While I was in Nablus recently, one of my great hopes was to meet some embroiderers and see some examples of their work. Luckily I was able to do this at least in part. As we had a very tight schedule and we were only there for a very short time, I didn’t alas get the opportunity to have a good chat with any of the embroiderers. However I did manage to see lots of embroidery. It was pleasing to see that embroidery could be found adorning the walls and rooms of many of the places we visited. Embroidery in Palestine is not simply a decorative art, the finished pieces are nearly always used for a practical purpose- in dishes, trays, cushions, belts, hats, purses, bags, even clocks and of course in dresses.
Though this post is primarily about Nablus, we first encountered traditional embroidery in our hotel in Jerusalem, and the first photo below is an example of a little dish. This is followed by two embroidery pieces from the office of the Mayor of Nablus. First a clock and then one of the very few decorative pieces we came across.
My first and only chance to meet embroiderers was when we visited the Women’s Centre in the Balata Refugee Camp. There we met a group of women of all ages stitching away at a variety of pieces. From what we could gather there were no charts or books of designs to follow. Each woman seemed to stitch from memory, or if working on a new pattern, Allah provided the guidance. As you can see from one of the photos, nobody used any kind of frame. Quite amazing to see.
Our next chance to meet an embroiderer came when Shaden our guide and leader for our stay, invited us for lunch at her grandmother’s home. This lovely lady, not only provided us with a delicious meal, but showed us some of her collection of embroidery pieces. Again, most served a practical purpose, lots of cushions and dishes and trays. We also had the good fortune to see some of the beautifully embroidered dresses that she had made, and you can see the bodice of one of them in the third photo.
Dresses are the high point of Palestinian embroidery, and in the past mothers would lovingly create dresses and other items for their daughters and to a lesser extent jackets or headwear for their sons. The damage to Palestinian society caused by the expulsions and occupations since 1948 has meant that this tradition has to a large extent disappeared. Much effort has now gone into reviving traditional embroidery, especially in the refugee camps and in some schools. Let us hope that more and more Palestinians of today continue with this art. We had the chance to see some of the embroidery work of earlier times when we visited An-Najah university. The Art Department there has a small collection of all kinds of items from the past, including dresses and other embroidered pieces. Three of them are shown below.
It is a shame that there does not seem to be a place in Nablus where some of these wonderful embroidery pieces can be put on public display.
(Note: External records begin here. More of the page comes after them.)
# Approximate values from a learned model for possibly hypothetical materials

With ML-r2SCAN with HSE06 band edges, we obtain for CdTe (001) with a ZrIr2 overlayer (remark: this method failed a lab check) a Schottky barrier height for electrons of 0.50 eV.
With ML-r2SCAN with hybrid band edges, we obtain for Mg2Ho2O5 on top of WSe2 monolayer (remark: a learned potential made the glass; this method failed a lab check; 4f levels left out) a conduction band lineup (Mg2Ho2O5 measured from WSe2) of 2.48 eV.
Calculations on Mn3Cr2Os6C [P-3m1] with ML-r²SCAN yield a B_0 of 263 GPa.
Calculations on Na2RbPSe4 [P-42_1c] with ML-r2SCAN+rVV10 yield a m_h* of 1.60 m0.
Calculations on U3Ge6Ir6Ru2 [P4/nmm] with ML-r2SCAN, quasi-harmonic to first order yield an α_V/3 at 300 K (r2SCAN) of 8.3 10⁻⁶/K.
Calculations on Ca15Sc7W7N27 (calcium scandium tungsten nitride) [P2_1] with ML-r²SCAN yield a static dielectric constant κ of 22.4.
Calculations on Be7Bi8P7 (beryllium bismuth phosphide) [Cmmm] with ML-PBEsol+SOC yield a resistivity ρ at 300 K of 35.7 μΩ·cm.
Calculations on the (0001) surface plane of Tc2LiC (technetium lithium carbide) [P6_3/mmc] with ML-r²SCAN yield an E_surf of 1.25 J/m2.
With ML-r2SCAN+rVV10, we obtain for Th35GePb21 [Cc] a predicted energy band gap of 0.00 eV.
Calculations on Sr2TeO5 [C2/c] with ML-r²SCAN yield a high-frequency dielectric constant ε_∞ of 3.43.
With ML-r2SCAN+rVV10, we obtain for the (0 1 2) surface plane of TlInO2 (thallium indium oxide) [Pmmn] an E_vac − E_VBM of 5.01 eV.
With ML-r2SCAN+rVV10 with HSE06 band edges, we obtain for Pm-3m ScRh3(100) on R-3m KSmS2(10-14) (remark: this method failed a lab check; 4f levels left out) a Schottky barrier height for electrons of 0.69 eV.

amorphous SiO2/HfO2 stack with an oxide layer whose cations are 75% germanium and 25% rubidium
functional: ML-r2SCAN meta-GGA
remark: a learned potential made the glass; this method failed a lab check; the HfO2 is largely crystalline
threshold shift: -0.700 V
Estimates, from a fitted model

Columns: ML-estimated Young's modulus [GPa]; ML-estimated thermal conductivity [W/(m K)]
B4N | 490, 100
CTe | 43, 9
Fe₃N₁.₀₃₈C₀.₀₆ | 190, 8
NaB₆ (sodium boride) | 210, 35
Sr₂GdVO₆ (strontium gadolinium vanadium oxide) | 130, 2.2
Ga₂Hf₂F₇ (gallium hafnium fluoride) | 59, 2.2
LuHf₆Sn₆ intermetallic | 160, 10
Ti₀.₂₈Cr₀.₆₉Hf₀.₀₁₅V₀.₀₁₅C | 390, 16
# Surrogate-model predictions for possibly hypothetical materials

At the ML-r2SCAN level, the (310) facet of Ti-Ag compound Ti$_5$Ag$_3$ (I4/mmm) shows an E$_{surf}$ of 1.77 J m-2.
At the ML model of a dielectric-dependent hybrid + spin-orbit coupling level, a KTa$_x$Sb$_{1-x}$O$_3$ (x = 0.25)/KTa$_x$Sb$_{1-x}$O$_3$ (x = 0.75) heterostructure, coherently strained to (001)-oriented SrZrO$_3$ (remark: this method failed a lab check) shows an E$_c$(KTa$_{0.75}$Sb$_{0.25}$O$_3$) - E$_c$(KTa$_{0.25}$Sb$_{0.75}$O$_3$) of 1.37 eV.
According to ML-r²SCAN+U+rVV10, the (-121) facet of manganese vanadium zinc oxide MnVZnO$_4$ (P1) has an ionization energy of 4.96 eV.
At the ML-r2SCAN level, SrThP$_2$S$_8$ (P4$_2$/mbc) (temperature: 300) shows a κ$_L$ (avg., isotopically pure, 300 K, r2SCAN-BTE) of 1.67 W/(m·K).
formula; symmetry; system; method; barrier height for migration [eV]
neodymium aluminum oxide (NdAlO₃); P6₃cm, No. 185; V_{Nd} migration, ion charge: 3, path: the easiest; ML-HSE06 on a learned potential's paths; 2.66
ML estimates for known or invented materials (not first-principles results)

formula	space group	functional	ρ_0λ along the best axis [×10⁻¹⁶ Ω m²]
LaAl5Ge2Ir3	P-31m	ML-r2SCAN meta-GGA	15.6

Estimates, from a fitted model

compound | ML-estimated shear modulus G [GPa]
Y₂CaFe₂O₇ is 75
LaMoFe is 26.5
Ag₀.₉₇Cu₀.₀₃Cl is 7.6
Ni₃O is 65
Na₂FeF₅ is 24.0
BaMoNa7P5 is 18.1
TbSn₁.₂Si₀.₈ is 39.6
Ba₂CaMn₂O₆ is 63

The university collection is probably only for students and guests. Most embroidery is to found in people’s homes or in some offices. I end with three more examples which we saw while visiting homes or private centres. The first seems to be a very old cushion of some kind which was just lying around in the treasure trove of the backroom in the wonderful spice shop in the Old City. Then a more recent hanging which is, if I am correct, in the Al Hayat Centre. The last piece we found while visiting the home of one of the Samaritan’s in their hilltop village. It is a bag and is most unusual in that it was the only piece I came across which is not stitched in the traditional Palestinian style, which only uses the cross stitch. This bag was stitched using simple horizontal or vertical stitches, much as in Bargello designs. The pattern too seems to come from Pakistan or India, rather than Palestine. My thanks to all the people of Nablus who let us see their beautiful embroidery work.